Suppose your great aunt Gertrude dies and leaves you $3000 which you decide you want to invest in the Acme Internet Widget Company (stock symbol:AIWC). You are willing to pay up to $30 per share of AIWC. So you log in to your online trading account and enter a limit order: "BUY 100 AIWC @ $30". It's a limit order because that's most you're willing to pay. You'd be willing to pay less than $30, but not more than $30. Your order will sit around in the market until you get your 100 shares. A limit order to buy is called a "bid".

But you're not the only prospective buyer for AIWC stock. Others want to buy it too. One is bidding $31/share for 200 shares, while another is bidding $29/share for 300 shares. When Warren Buffett wants to sell 225 shares, he's obviously going to take the highest price he can get for each share. So he hits the $31 bid first, selling 200 shares. Then he sells his remaining 25 shares to you at $30/share. Your bid size reduced by 25, leaving 75 shares still to be bought.

Suppose you eventually get the full 100 shares at some price. Next year, you decide to buy a new computer and you need $4500 for it, and luckily the value of AIWC has appreciated by 50%. So you want to sell your 100 shares of AIWC stock for at least $45/share. So you enter this limit order: "SELL 100 AIWC @ $45". A limit order to sell is called an "ask".

But you're not the only prospective seller of AIWC stock. There's also an ask for $44/share and an ask for $46/share. If Alan Greenspan wants to buy AIWC, he's obviously going to pay as little as possible. So he'll take the $44 offer first, and only buy from you at $45 if he can't buy as much as he wants at $44.

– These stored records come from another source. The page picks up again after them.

Relaxed structures: bilayer Ni2BiTe2

The layers stand free in vacuum.

The bilayer (2 Bi, 4 Ni and 4 Te atoms), relaxed in r2SCAN+rVV10:
10
Lattice="3.9465 0 0 -1.9733 3.4178 0 0 0 29.16" pbc="T T F"
Te 1.973 1.139 7.959
Ni 0 0 9.115
Bi 0 2.279 10.525
Ni 0 0 11.951
Te 1.973 1.139 13.098
Te 0 2.279 16.062
Ni 0 0 17.209
Bi 1.973 1.139 18.635
Ni 0 0 20.045
Te 0 2.279 21.201

One layer alone (1 Bi, 2 Ni and 2 Te atoms), relaxed in r2SCAN+rVV10:
5
Lattice="3.9465 0 0 -1.9733 3.4178 0 0 0 29.16" pbc="T T F"
Te 0 2.279 16.057
Ni 0 0 17.217
Bi 1.973 1.139 18.631
Ni 0 0 20.044
Te 0 2.279 21.205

The set of all standing bids and asks is called a "limit order book", or just a "book". You can buy a data feed from the stock market, and they will send you messages in real time telling you about changes to the book. Each message either adds an order to the book, or reduces the size of an order in the book (possibly removing the order entirely). You can record these messages in a log file, and later you can go back and analyze your log file.

Problem

Your task is to write a program, Pricer, that analyzes such a log file. Pricer takes one command-line argument: target-size. Pricer then reads a market data log on standard input. As the book is modified, Pricer prints (on standard output) the total expense you would incur if you bought target-size shares (by taking as many asks as necessary, lowest first), and the total income you would receive if you sold target-size shares (by hitting as many bids as necessary, highest first). Each time the income or expense changes, it prints the changed value.

Editor's Note: It is slightly confusing whether my Pricer will cause a change to the order book being maintained (i.e., if Pricer sells 200 shares, does it reduce the best bid's size by 200?). If you read through the Example Input and Output section below you can draw the conclusion that the answer is negative, Priceronly calculates such hypothetical price, but it does not impact the order book in any manner.

Input Format

The market data log contains one message per line (terminated by a single linefeed character, '\n'), and each message is a series of fields separated by spaces.

An "Add Order to Book" message looks like this:

timestamp A order-id side price size

Field Meaning
timestamp The time when this message was generated by the market, as milliseconds since midnight.
A A literal string identifying this as an "Add Order to Book" message.
order-id A unique string that subsequent "Reduce Order" messages will use to modify this order.
side A 'B' if this is a buy order (a bid), and a 'S' if this is a sell order (an ask).
price The limit price of this order.
size The size in shares of this order, when it was initially sent to the market by some stock trader.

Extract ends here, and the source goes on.